Attention manufacturers, OEM’s, and retailers, you can work together to reduce the cost of transporting returned goods from the retailer to the manufacturer simply by working together. Most retailers do a lot more business with carriers than do their suppliers, manufacturers, and OEM’s. As a result, retailers are able to negotiate better LTL, Truckload, and small package rates.
However, many times when it comes to who pays transportation bills for goods moving from the retailer to the manufacturer in the reverse logistics pipeline, the manufacturer end up paying the carrier directly, at a higher rate. This is often the default assumption, but it doesn’t have to be.
If you are a supplier or OEM that does this, I have a great tip for you.
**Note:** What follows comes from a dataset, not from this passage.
ScIn<sub>3</sub>S<sub>6</sub> (R3, rhombohedral), temperature: 300 | Boltzmann equation in the hybrid HSE06 | mean lattice thermal conductivity at 300 K by the Boltzmann equation in HSE06 2.58 W/(m K) | lattice thermal conductivity in its worst direction at 300 K by the Boltzmann equation in HSE06 2.43 W/(m K) | ratio of the best direction's lattice thermal conductivity to the worst's at 300 K by the Boltzmann equation in HSE06 1.18 | mean width of the phonons, as a share of their frequency, at 300 K by the Boltzmann equation in HSE06 3.30 % | share of the lattice thermal conductivity that is tunnelling between modes at 300 K by the Boltzmann equation in HSE06 10.00 %
Hf<sub>2</sub>Te (P6<sub>3</sub>/mmc, hexagonal) | r²SCAN | volume 23.5 Å³ per atom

Go to your retail customer and ask them to pay for shipping and bill you. Of course you will want to see what their transportation rates will be, but for the vast majority of suppliers, they will see a significant savings.
Savvy manufacturers often encourage their retail customers to work with them on this by agreeing on a mark up on the rates paid by the retailer, which is still lower than they would pay with their rates. With this arrangement the retailers make the spread between what they pay the carrier and what they bill their supplier. This also helps by providing the retailer more volume with their favorite carriers that the retailer can leverage to get better rates in the future on all their freight. The manufacturers saves big because they can dramatically reduce their transportation costs on returns by using the retailers rates which will be much better than what they can typically get from their carriers.